◆ TASK ITEM ◆
Set down exactly the lines in the records below that run from the line with "Ba1 Bi1 Br1" to the line with "Pb1 Se2; No.", inclusive, and nothing more.

◆ INPUT DATA ◆

-- Opening Marker --

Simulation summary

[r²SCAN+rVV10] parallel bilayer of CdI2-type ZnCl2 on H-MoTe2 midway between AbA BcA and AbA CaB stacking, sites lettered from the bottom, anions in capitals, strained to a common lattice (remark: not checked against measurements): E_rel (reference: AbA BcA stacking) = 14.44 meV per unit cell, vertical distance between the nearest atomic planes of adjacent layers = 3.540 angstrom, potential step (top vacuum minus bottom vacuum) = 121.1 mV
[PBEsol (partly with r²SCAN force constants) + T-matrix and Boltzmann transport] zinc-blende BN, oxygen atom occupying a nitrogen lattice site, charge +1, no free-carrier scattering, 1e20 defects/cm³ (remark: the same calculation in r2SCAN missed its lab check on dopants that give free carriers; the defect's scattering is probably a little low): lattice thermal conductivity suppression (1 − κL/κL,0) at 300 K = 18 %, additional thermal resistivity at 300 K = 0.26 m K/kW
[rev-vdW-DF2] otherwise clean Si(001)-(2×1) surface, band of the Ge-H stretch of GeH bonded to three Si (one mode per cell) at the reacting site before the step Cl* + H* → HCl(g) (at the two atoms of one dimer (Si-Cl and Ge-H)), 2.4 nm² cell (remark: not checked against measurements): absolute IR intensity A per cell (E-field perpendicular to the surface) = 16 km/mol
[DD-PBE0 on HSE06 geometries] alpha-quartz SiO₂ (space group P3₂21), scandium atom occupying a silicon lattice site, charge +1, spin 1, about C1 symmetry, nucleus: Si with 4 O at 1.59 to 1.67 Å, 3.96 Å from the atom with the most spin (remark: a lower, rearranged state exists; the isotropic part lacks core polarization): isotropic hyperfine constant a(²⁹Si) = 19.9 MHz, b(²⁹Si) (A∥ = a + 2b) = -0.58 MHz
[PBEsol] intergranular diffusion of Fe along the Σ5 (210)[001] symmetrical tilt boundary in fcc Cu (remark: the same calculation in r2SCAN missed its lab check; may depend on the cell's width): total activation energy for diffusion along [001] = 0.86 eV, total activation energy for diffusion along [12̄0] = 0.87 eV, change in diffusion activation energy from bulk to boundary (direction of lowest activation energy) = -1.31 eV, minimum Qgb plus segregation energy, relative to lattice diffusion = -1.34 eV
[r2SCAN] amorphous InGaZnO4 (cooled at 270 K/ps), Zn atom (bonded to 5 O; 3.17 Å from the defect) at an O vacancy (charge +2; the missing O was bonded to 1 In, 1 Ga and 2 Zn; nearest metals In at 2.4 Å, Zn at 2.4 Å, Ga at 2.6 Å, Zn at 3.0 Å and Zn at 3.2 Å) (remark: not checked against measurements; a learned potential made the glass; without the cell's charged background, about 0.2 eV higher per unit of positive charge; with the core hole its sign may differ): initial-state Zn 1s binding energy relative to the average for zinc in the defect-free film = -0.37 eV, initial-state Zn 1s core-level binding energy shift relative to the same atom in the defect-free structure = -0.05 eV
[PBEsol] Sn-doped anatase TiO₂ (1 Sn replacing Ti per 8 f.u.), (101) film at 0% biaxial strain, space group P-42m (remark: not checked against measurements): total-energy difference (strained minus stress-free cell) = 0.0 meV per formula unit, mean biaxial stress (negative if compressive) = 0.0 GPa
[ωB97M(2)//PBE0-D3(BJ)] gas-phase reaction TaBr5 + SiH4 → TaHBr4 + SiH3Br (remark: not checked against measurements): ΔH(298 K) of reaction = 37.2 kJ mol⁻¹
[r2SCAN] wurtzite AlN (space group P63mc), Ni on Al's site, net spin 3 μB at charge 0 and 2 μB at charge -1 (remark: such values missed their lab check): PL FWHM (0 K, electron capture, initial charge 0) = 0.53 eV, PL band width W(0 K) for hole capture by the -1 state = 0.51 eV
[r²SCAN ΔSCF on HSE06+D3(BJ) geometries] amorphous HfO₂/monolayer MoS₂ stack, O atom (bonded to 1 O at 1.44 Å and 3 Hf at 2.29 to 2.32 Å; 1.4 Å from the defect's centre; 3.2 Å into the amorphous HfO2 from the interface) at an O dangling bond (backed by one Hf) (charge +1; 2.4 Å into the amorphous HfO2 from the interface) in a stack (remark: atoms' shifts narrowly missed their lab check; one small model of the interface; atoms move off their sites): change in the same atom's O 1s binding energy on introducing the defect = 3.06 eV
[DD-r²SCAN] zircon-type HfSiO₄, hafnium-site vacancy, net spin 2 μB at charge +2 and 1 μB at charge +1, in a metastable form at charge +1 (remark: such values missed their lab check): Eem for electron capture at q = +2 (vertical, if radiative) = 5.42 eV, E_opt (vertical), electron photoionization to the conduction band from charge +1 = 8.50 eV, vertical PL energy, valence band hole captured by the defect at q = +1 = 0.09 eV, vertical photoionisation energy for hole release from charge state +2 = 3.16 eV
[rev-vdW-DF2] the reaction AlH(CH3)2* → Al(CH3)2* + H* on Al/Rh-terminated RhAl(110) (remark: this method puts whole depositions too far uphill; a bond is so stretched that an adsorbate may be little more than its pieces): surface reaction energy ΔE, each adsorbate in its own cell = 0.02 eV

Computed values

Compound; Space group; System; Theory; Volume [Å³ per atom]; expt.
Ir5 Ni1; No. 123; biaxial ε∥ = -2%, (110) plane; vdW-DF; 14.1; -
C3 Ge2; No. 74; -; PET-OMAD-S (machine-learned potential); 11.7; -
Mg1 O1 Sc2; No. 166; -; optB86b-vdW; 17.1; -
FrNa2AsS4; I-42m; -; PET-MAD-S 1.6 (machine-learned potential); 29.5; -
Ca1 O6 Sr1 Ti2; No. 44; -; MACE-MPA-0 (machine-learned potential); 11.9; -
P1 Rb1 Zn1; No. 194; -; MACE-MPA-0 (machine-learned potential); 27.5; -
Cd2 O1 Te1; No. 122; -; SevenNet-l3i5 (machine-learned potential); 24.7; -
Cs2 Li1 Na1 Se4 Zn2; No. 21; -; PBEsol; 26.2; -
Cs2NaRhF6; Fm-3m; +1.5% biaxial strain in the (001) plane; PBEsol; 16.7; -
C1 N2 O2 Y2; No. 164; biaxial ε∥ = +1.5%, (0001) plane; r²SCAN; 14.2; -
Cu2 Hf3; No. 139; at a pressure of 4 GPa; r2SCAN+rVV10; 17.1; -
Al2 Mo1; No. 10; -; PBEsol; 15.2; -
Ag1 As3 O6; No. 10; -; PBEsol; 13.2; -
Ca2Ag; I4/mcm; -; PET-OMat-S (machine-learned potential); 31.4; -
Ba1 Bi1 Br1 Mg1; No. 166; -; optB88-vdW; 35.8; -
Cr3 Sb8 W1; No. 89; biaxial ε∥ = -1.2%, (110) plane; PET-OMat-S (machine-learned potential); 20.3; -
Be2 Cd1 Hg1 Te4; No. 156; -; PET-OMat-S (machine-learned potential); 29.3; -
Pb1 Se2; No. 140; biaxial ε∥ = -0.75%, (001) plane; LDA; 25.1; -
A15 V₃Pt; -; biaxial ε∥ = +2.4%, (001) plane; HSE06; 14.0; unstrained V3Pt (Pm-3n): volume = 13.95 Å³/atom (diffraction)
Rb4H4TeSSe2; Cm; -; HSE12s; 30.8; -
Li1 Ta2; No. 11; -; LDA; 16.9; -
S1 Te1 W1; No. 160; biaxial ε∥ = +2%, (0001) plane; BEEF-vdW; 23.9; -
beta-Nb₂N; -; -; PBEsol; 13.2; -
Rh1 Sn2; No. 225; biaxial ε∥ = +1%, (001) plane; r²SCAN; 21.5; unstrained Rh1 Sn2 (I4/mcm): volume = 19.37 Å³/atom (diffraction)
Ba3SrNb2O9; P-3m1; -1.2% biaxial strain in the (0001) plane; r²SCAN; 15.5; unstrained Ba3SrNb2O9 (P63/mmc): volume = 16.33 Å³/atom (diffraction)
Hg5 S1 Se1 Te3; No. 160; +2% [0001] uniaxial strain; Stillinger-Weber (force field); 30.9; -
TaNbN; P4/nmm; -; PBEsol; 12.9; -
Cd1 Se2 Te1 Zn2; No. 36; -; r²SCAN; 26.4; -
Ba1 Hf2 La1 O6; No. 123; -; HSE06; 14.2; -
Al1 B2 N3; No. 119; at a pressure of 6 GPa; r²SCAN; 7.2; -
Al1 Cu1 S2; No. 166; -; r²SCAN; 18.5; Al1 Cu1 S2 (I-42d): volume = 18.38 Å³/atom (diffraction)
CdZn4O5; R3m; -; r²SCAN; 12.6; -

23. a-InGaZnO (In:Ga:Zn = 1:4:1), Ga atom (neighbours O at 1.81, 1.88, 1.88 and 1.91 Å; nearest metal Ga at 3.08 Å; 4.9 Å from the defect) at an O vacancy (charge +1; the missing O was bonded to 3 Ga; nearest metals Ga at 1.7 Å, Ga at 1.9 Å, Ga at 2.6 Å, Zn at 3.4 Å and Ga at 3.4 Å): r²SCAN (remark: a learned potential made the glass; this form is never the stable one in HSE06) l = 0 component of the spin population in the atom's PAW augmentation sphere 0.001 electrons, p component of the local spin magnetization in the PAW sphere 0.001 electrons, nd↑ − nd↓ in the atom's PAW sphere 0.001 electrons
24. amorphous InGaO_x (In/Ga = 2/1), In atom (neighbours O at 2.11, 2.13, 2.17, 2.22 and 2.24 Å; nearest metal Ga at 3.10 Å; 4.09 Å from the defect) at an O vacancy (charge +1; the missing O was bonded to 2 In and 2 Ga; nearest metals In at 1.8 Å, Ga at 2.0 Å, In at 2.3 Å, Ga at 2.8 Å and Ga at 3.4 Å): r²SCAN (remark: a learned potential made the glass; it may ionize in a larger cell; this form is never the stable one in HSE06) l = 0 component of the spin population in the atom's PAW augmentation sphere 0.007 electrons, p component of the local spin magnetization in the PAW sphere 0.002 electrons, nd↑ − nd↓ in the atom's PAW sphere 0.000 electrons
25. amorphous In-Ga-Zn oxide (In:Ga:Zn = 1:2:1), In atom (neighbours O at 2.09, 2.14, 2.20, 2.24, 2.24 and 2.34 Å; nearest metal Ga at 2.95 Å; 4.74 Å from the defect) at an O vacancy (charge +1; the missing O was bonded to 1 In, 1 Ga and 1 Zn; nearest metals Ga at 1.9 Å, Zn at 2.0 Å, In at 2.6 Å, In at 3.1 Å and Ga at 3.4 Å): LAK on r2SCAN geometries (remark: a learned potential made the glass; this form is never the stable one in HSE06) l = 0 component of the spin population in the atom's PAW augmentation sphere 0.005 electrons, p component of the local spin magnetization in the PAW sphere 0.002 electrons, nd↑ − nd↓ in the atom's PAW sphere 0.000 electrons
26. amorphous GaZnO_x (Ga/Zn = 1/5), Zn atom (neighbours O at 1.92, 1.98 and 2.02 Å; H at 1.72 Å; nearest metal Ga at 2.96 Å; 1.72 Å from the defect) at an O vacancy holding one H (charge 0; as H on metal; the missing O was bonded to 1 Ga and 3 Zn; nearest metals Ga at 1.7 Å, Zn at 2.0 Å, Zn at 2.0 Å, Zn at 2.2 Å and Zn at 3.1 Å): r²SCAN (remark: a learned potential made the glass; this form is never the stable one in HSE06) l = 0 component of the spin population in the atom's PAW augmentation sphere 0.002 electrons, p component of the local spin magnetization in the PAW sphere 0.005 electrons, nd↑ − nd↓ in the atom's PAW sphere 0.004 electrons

-- Closing Marker --

◆ RESPONSE BOX ◆
Ba1 Bi1 Br1 Mg1; No. 166; -; optB88-vdW; 35.8; -
Cr3 Sb8 W1; No. 89; biaxial ε∥ = -1.2%, (110) plane; PET-OMat-S (machine-learned potential); 20.3; -
Be2 Cd1 Hg1 Te4; No. 156; -; PET-OMat-S (machine-learned potential); 29.3; -
Pb1 Se2; No. 140; biaxial ε∥ = -0.75%, (001) plane; LDA; 25.1; -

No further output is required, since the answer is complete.